Week-Day
Religion
Chapter
32
Page
4

Unconscious Farewells

 

So uncertain is life and so manifold are the vicissitudes of human experience that any leave taking may be for ever. We are never sure of an opportunity to unsay the angry word or draw out the torn we left rankling in another’s heart. The kindness which we felt prompted to do today, but neglected or deferred, we may never be able to perform. The only way, therefore, to save ourselves from unavailing sorrow and regret is to let love always rule in our hearts and control our speech. If we should in a thoughtless moment speak unadvisedly, giving pain to another heart, let reparation be made upon the spot. The sun should never go down upon our wrath. We should never leave anything over night that we would not be willing to leave finally and forever just in that shape, and which we would blush to meet again in the great disclosure.

Life’s actions do not appear to us in the same colors when viewed in the noontide glare and in the evening’s twilight. Little things in our treatment of others, which at the time, under the crosslights of emulation and rivalry or in the excitement of business and social life, do not seem wrong, when seen from the shadows of final separation or great grief, fill us with shame and regret. This after view is by far the truest. After thoughts are the wiser thoughts. We get the most faithful representation of life in retrospect. The things we regret in such an hour are things we ought not to have done. The things we wish then we had done are things we ought to have done. There could be no better test of life’s actions than the question, “How will this appear when I look back upon it from the end? Will it give me pleasure or pain?”

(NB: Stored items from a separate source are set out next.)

monoclinic InGaZnO4 in #10, osmium substitutional on gallium (Os(Ga)), Ga and Zn ordered in rows, charge +2, spin 1/2, about Cs symmetry, nucleus: Zn with 4 O at 1.92 to 2.05 Å, 3.26 Å from the atom with the most spin, mean of 2 alike by DD-PBE0 on HSE06 geometries (remark: the isotropic part lacks core polarization) => isotropic ⁶⁷Zn hyperfine coupling a 6.39 MHz, axial ⁶⁷Zn hyperfine coupling b (A∥ = a + 2b) 0.39 MHz
ZnO, vacant oxygen site paired with a nitrogen substitutional on oxygen (Va(O)–N(O)), charge +2, spin 1/2, about Cs symmetry, nucleus: Zn with 1 N at 1.94 Å and 3 O at 1.98 Å, 1.94 Å from the atom with the most spin by r²SCAN on HSE06 geometries (remark: the isotropic part lacks core polarization) => isotropic ⁶⁷Zn hyperfine coupling a -22.9 MHz, axial ⁶⁷Zn hyperfine coupling b (A∥ = a + 2b) -2.78 MHz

First-principles data

| Crystal | System | Theory | Remark | Defect formation energy E^f[X^q] for q = 0 [eV] |
|---|---|---|---|---|
| additional H2O unit in noncrystalline InGaZnO₄ (present as the molecule or as two hydroxyl species) | at a site beside a void where it rests at charge 0 as two hydroxyls, with O bonded to Ga at 1.87 Å, In at 2.23 Å, and O bonded to Zn at 1.99 Å, In at 2.12 Å, Fermi level at the conduction band minimum, against water vapour | DD-PBE0 | a learned potential made the glass; not checked against measurements, and a related check on crystals missed; without dispersion; one site in one model | -0.77 |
formula; space group; case; functional; remark; result; measured
MoNi2; P6/mmm; -; LAK; -; volume 12.6 Å^3/atom; -
tetragonal CaCuTeF; #129; under biaxial strain of -0.75% in the (001) plane; r2SCANh; -; theoretical electronic band gap 2.78 eV; -
tetragonal ordered TiIn0.5Ga0.5; #123; -; r2SCAN-L; -; "D(E) averaged from about 0.2 eV below to about 0.2 eV above EF 0.738 states/eV per atom; mean Fermi velocity ⟨vF⟩ 3.266 10⁵ m/s"; -
orthorhombic ordered Sc0.5In0.5N; #51; -; PBEsol; -; "directionally averaged hole effective mass (harmonic mean) 0.734 m0; shear modulus (VRH average) 58.90 GPa; Young's modulus E in the Hill approximation 157.1 GPa; Poisson's ratio (Voigt–Reuss–Hill average) 0.334; polycrystalline longitudinal sound velocity 6.477 km s⁻¹"; -
monoclinic GeFBr; #12; -; r2SCAN+rVV10; -; "crystallographic density Dx 3.942 g/cm3; average nearest-neighbor distance ⟨dNN⟩ 2.116 angstrom; a-axis length 10.61 angstrom; lattice parameter b 3.818 angstrom; lattice constant c 7.372 angstrom; conventional unit-cell parameter β 104.6 deg"; -
orthorhombic LaZn3; #59; -; SOGGA; -; volume 19.8 Å^3/atom; -
tetragonal OF2; #141; -; HSE06+D3; doubtful: two programs disagree under rVV10; theoretical electronic band gap 6.06 eV; -
HgZn4Te5; R3m; at 2 GPa; r2SCAN; -; volume 28.7 Å^3/atom; -
In3GaSb4; Pm; -; PET-MAD-S 1.6+D3(BJ) (machine-learned potential); -; ΘD (elastic) 204.6 K; -
Cs2AgCl7; I4/mmm; +0.8% uniaxial strain along [001]; PBEsol; without LO-TO splitting; highest Γ-point phonon frequency 353 cm^-1; -
monoclinic AuGeTaO5; #15; lattice fixed to that of AgGeTaO5; r2SCAN+D3(BJ)-ATM; -; "average high-frequency dielectric constant 4.857; mean long-wavelength refractive index 2.204"; -
tetragonal PdAuSn4; #123; -; r2SCAN+SOC; -; D(E) averaged from about 0.2 eV below to about 0.2 eV above EF 0.407 states/eV per atom; -
tetragonal Co2B; #140; under biaxial strain of -0.8% in the (001) plane; AM05+SOC; -; "D(E) averaged from about 0.2 eV below to about 0.2 eV above EF 1.028 states/eV per atom; maximum spin magnetic moment on a single atom 0.978 Bohr magnetons; magnitude of the largest atomic orbital magnetic moment 0.035 Bohr magnetons"; unstrained Co2B (tetragonal I4/mcm): ordered moment = 0.76 μB (for Co, magnetization)
Ti3SSe3Te2; P3m1; -; BEEF-vdW; -; volume 24.9 Å^3/atom; -
tetragonal ordered HgS0.8Se0.2; #82; -; PET-OMAD-S (machine-learned potential); -; "shear modulus (VRH average) 14.15 GPa; Young's modulus E in the Hill approximation 39.13 GPa; elastic constant C11 70.73 GPa; elastic constant C12 45.12 GPa; elastic constant C13 50.93 GPa; elastic constant C33 65.42 GPa"; -
cubic AgCr4NiSe8; #216; -; PBEsol+DMFT; -; "largest persistent d-electron local moment in the paramagnet 3.044 Bohr magnetons; maximum equal-time d-shell moment 3.301 Bohr magnetons"; -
Calculated properties

Compound, Space group, System, Method, Remark, Result, experiment
CsCl-type VRu, -, -, r²SCAN, -, density of states within about 0.2 eV of the Fermi energy 1.486 states/eV per atom; average Fermi velocity 3.237 10⁵ m/s, -
thortveitite (Sc2Si2O7), C2/m, -, GGA-PBEsol, -, atomic volume 11.5 Å³/atom, volume 11.47 Å³/atom (diffraction)
BeTaSi, P63/mmc, -, PET-OMAD-S (machine-learned potential), -, compression modulus 170 GPa, -
Ti-Cu compound TiCu, P3m1, -, GGA-PBEsol, -, ρ × λ parallel to the c axis 20.60 10⁻¹⁶ Ω m², -
B20 OsSi, -, -, GGA-PBEsol, -, me* 1.36 m₀, -
rock-salt HfN, -, -, GGA-PBE, -, density of states within about 0.4 eV of the Fermi energy 0.300 states/eV per atom, -
Au-In compound AuIn₂, Fm-3m, -, PET-MAD-S 1.6 (machine-learned potential), -, atomic volume 23.7 Å³/atom, volume 22.91 Å³/atom (diffraction)
Ni-Cu-Sn compound NiCuSn, I4mm, lattice parameters set to NiCuAl values, GGA-PBEsol, -, average nearest-neighbor distance 2.428 Å; mean distance between the tin site and the 14 closest atoms 2.658 Å, -
K₄I₃F, Pm-3m, -, PBE+D3(BJ), doubtful: the cell and its end members may not have kept one structure, "energy of mixing ΔE_mix (reference states: KI and KF, both in space group Fm-3m) 165.4 meV/atom", -
lithium zinc germanide (LiZnGe), P6₃mc, -, r²SCAN, -, atomic volume 16.2 Å³/atom, LiZnGe (P-6m2): volume 16.49 Å³/atom (diffraction)
Pt-Cu-Al compound PtCuAl₂, P-6m2, -, PET-OMAD-S (machine-learned potential), without LO-TO splitting, maximum zone-center phonon frequency (no LO-TO splitting) 343 cm^-1, -
3C-SiC, F-43m, -, GGA-PBE, -, me* 0.29 m₀, electron mass 0.31 m_e (zincblende)
rubidium lanthanum oxide (RbLaO₂), R-3m, external pressure of 5 GPa, GGA-PBEsol, -, a-axis lattice constant 3.657 Å; cell length c 18.79 Å; ρ 5.870 g/cm^3; average nearest-neighbor distance 2.531 Å; shortest O–neighbor distance in the first coordination shell 2.415 Å; largest O–ligand distance in the first coordination shell 2.415 Å, "RbLaO2 (R-3m) at ambient pressure: a = 3.739, c = 19.64 Å (diffraction)"
Ti-Co-Bi compound TiCoBi, F-43m, -, PET-OMat-S+D3(BJ) (machine-learned potential), -, vL (polycrystal) 4.741 km s⁻¹; transverse sound velocity vt of the polycrystalline aggregate 2.572 km s⁻¹; Debye temperature from elastic constants 328.4 K, -
CsAu, Pm-3m, -1.2% biaxial strain in the (110) plane, GGA-PBEsol, -, atomic volume 35.1 Å³/atom, "unstrained CsAu (Pm-3m): volume 38.60 Å³/atom (293 K, diffraction)"
AlInSb2, P-4m2, -, MS2, doubtful: it includes the strain energy of another functional's geometry, "energy of mixing ΔE_mix (reference states: AlSb and InSb, both in space group F-43m) 8.581 meV/atom", -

Simulation summary

1. GePtTe(100) slab (space group Pca2₁), 12.5 Å film: PBEsol work function 4.7 eV
2. La₃PSe₂(010) slab (space group C2/m), 19.1 Å film: PBEsol work function 2.6 eV
3. AgAu₃Sc₂(110) slab (space group P4mm), 12.4 Å film: HSEsol work function 4.3 eV
4. Hf₅In₃, (110) surface slab, about 11 Å thick ({100} on the underlying cubic axes), with Ga for the outermost In: PBEsol work function 3.9 eV
5. Au₆RhZr₂(100) slab (space group C2/m), 12.0 Å film: r2SCAN work function 4.5 eV
6. BCa₃Ir₂(100) slab (space group C2/c), 4.5 Å film: HSE06 work function 3.2 eV
7. AtHfN, C substituting for N in a sheet, 1 in 8: PBEsol (remark: doubtful) work function 5.0 eV
8. MnCo3Ga2 (space group Cmmm), (010) surface, 17.8 Å film: PBEsol work function 4.9 eV
9. ZrAuZn2 (space group Fm-3m), (110) surface, 4.5 Å film: TM work function 4.1 eV
10. Ge₂Ni₂Pd₄Si(010) slab (space group Amm2), 21.7 Å film: LDA work function 4.9 eV
11. Pb₆S₅(110) slab (space group C2/m), 17.6 Å film: N12 work function 2.8 eV
12. CaLaRh4In2 (space group P-6m2), (11-20) surface, 9.1 Å film: HSE06 work function 3.3 eV
13. CoIr₄Ru₄, (100) surface slab, about 8 Å thick (on the ordered crystal's own axes), with Pt for the outermost Ir: MS-B86bl (remark: doubtful) work function 4.6 eV
14. CrV₃(010) slab (space group Immm), 4.1 Å film: vdW-DF-cx work function 4.3 eV
15. Zr6GaBi2 (space group P-62m), (10-10) surface, 6.6 Å film: optPBE-vdW work function 3.9 eV
16. CuSiY(11-20) slab (space group P-6m2), 16.3 Å film: TM work function 4.0 eV
17. BiLaY(100) slab (space group P4/nmm), 6.9 Å film: HSE06 work function 3.1 eV
18. AlSc₂Y(110) slab (space group P4mm), 4.7 Å film: LDA work function 2.7 eV
19. Co₃Ga₄(0001) slab (space group R-3m), 6.4 Å film: v2-sregTM work function 4.6 eV
20. Al₄CoCu₂(110) slab (space group C2/m), 7.9 Å film: HISS work function 4.4 eV
21. TaTe2 (space group P-6m2), sheet, 2 layers: OFR2 work function 5.0 eV
22. Rh₈V, (100) surface slab, about 8 Å thick ({110} on the underlying cubic axes), with Ni for the outermost Rh: r2SCAN (remark: doubtful) work function 4.4 eV
23. RuRh2Pt6 (space group C2/m), (100) surface, 8.2 Å film: LDA work function 5.5 eV
24. Fe4GaAl5 (space group P4/mmm), (110) surface, 6.2 Å film: PBEsol work function 4.6 eV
{"formula": "Sc2InGaN4", "sg": "P4/mmm", "xc": "MACE-MPA-0 (machine-learned potential)", "ΔHf [eV atom⁻¹]": -0.86}
{"formula": "m-hafnium oxide", "xc": "SevenNet-l3i5+D3(BJ) (machine-learned potential)", "ΔHf [eV atom⁻¹]": -3.63, "experiment": "formation enthalpy -1117.6 kJ/mol (monoclinic, 298 K, combustion calorimetry)"}
{"formula": "CuPt-ordered InGaP2", "xc": "PET-OMat-S (machine-learned potential)", "ΔHf [eV atom⁻¹]": -0.29}
{"formula": "MoW2Te6", "case": "sheet", "xc": "LAK", "remark": "doubtful: it includes the strain energy of another functional's geometry", "ΔHf [eV atom⁻¹]": 0.00}
{"formula": "zinc metasilicate", "sg": "C2/m", "xc": "SevenNet-0 (machine-learned potential)", "ΔHf [eV atom⁻¹]": -2.09, "experiment": "ZnSiO3 (orthorhombic, Pbca): formation enthalpy -1232 kJ/mol"}
{"formula": "NbSTe", "sg": "R3m", "xc": "PET-OMAD-S (machine-learned potential)", "remark": "doubtful: it includes the strain energy of another functional's geometry", "ΔHf [eV atom⁻¹]": -0.75}
{"formula": "ScLa2FeO6", "sg": "R-3", "xc": "GGA-PBEsol", "remark": "not the ground state", "ΔHf [eV atom⁻¹]": -2.98}
{"formula": "Bi3SbSe3Te3", "sg": "Pm", "xc": "PET-MAD-S 1.6+D3(BJ) (machine-learned potential)", "ΔHf [eV atom⁻¹]": -0.31}
{"formula": "Ge2BiSbTe4Se", "sg": "Cm", "xc": "MACE-MPA-0 (machine-learned potential)", "ΔHf [eV atom⁻¹]": -0.15}
{"formula": "high-temperature clinoenstatite (magnesium metasilicate)", "sg": "C2/c", "xc": "r²SCAN", "ΔHf [eV atom⁻¹]": -3.11, "experiment": "MgSiO3 (enstatite, Pbca): formation enthalpy -3.2129 eV/atom (298 K)"}
{"formula": "Zr3NbC4", "sg": "R-3m", "xc": "SevenNet-0 (machine-learned potential)", "ΔHf [eV atom⁻¹]": -0.80}
{"formula": "NiPtPdAu", "sg": "Cm", "xc": "GGA-PBE", "ΔHf [eV atom⁻¹]": 0.06}
{"formula": "Pt4Al2P3I3", "sg": "P3m1", "xc": "PET-OMAD-S (machine-learned potential)", "ΔHf [eV atom⁻¹]": -0.35}
{"formula": "Sr2TiSnO6", "sg": "I4/m", "xc": "SevenNet-l3i5+D3(BJ) (machine-learned potential)", "ΔHf [eV atom⁻¹]": -2.79}
{"formula": "SiGeO4", "sg": "P21", "xc": "SevenNet-0 (machine-learned potential)", "ΔHf [eV atom⁻¹]": -2.23}
{"formula": "HfVS4", "sg": "P2/c", "xc": "PBE+D3(BJ)", "ΔHf [eV atom⁻¹]": -1.26}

Calculated properties

With r²SCAN+rVV10, we obtain for CuBi2CrO6 [C2/m] a DOS within ~0.4 eV of E$_F$ of 0.247 states/eV per atom, a spin polarization near E$_F$ of 96.02 % and a largest single-site spin moment (m$_{max}$) of 1.976 Bohr magnetons.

Calculated properties

Formula; Symmetry; Method; Result
rhombohedral ordered Sn₁.₅Ge₁.₅Pb; R3m, no. 160; PBEsol; density of states within about 0.2 eV of the Fermi level 0.135 states/eV per atom
monoclinic Na₂H₂ClF₃; Pm, no. 6; HSE06; calculated smallest direct gap 6.228 eV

Calculated properties

wurtzite AlN with Li on 8.33% of the cation sites and V on 8.33% of the cation sites, stress-free, one quasi-random Al40Li4V4N48 cell / HSE06 hybrid DFT (remark: only r2SCAN+rVV10 found the lowest electronic state) / open-circuit longitudinal sound velocity along the c axis: 9.09 km s⁻¹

Cs2Ag2ZrTe4 (C222)
functional: r2SCAN meta-GGA
net magnetic moment μ: 0.00 μ_B/atom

Within PET-OMat-S (machine-learned potential), 1T'-tantalum ditelluride is found to have an average volume per atom of 28 Å3/atom. When it is measured, the volume is 26.32 Å³/atom (diffraction). The (110) surface of Sn2S3Se in Imm2 (5.2 Å film) was studied in PW91, where its EA equals 4.5 eV.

We all want to have beautiful endings to our lives. We want to leave sweet memories behind in the hearts of those who know and love us. We want our names to be fragrant in the homes on whose thresholds our footfalls are wont to be heard. We want the memory of our last parting with our friends to live tender joy with them as the days pass away. We want, if we should stand by a friend’s coffin tomorrow, to have the consciousness that we have done nothing to embitter his life, to add to his burdens or to tarnish his soul, and that we have left nothing undone which it lay in our power to do to help him or to minister to him comfort or cheer. We can make sure of this only by so living always that any day would make a tender and beautiful last day; that any hand grasp would be a fitting farewell; that any hour’s intercourse with friend or neighbor would leave a fragrant memory; and that no treatment of another would leave a regret or cause a pang if death or space should divide us forever.

For after any heart throb, any sentence, any good bye, God may write.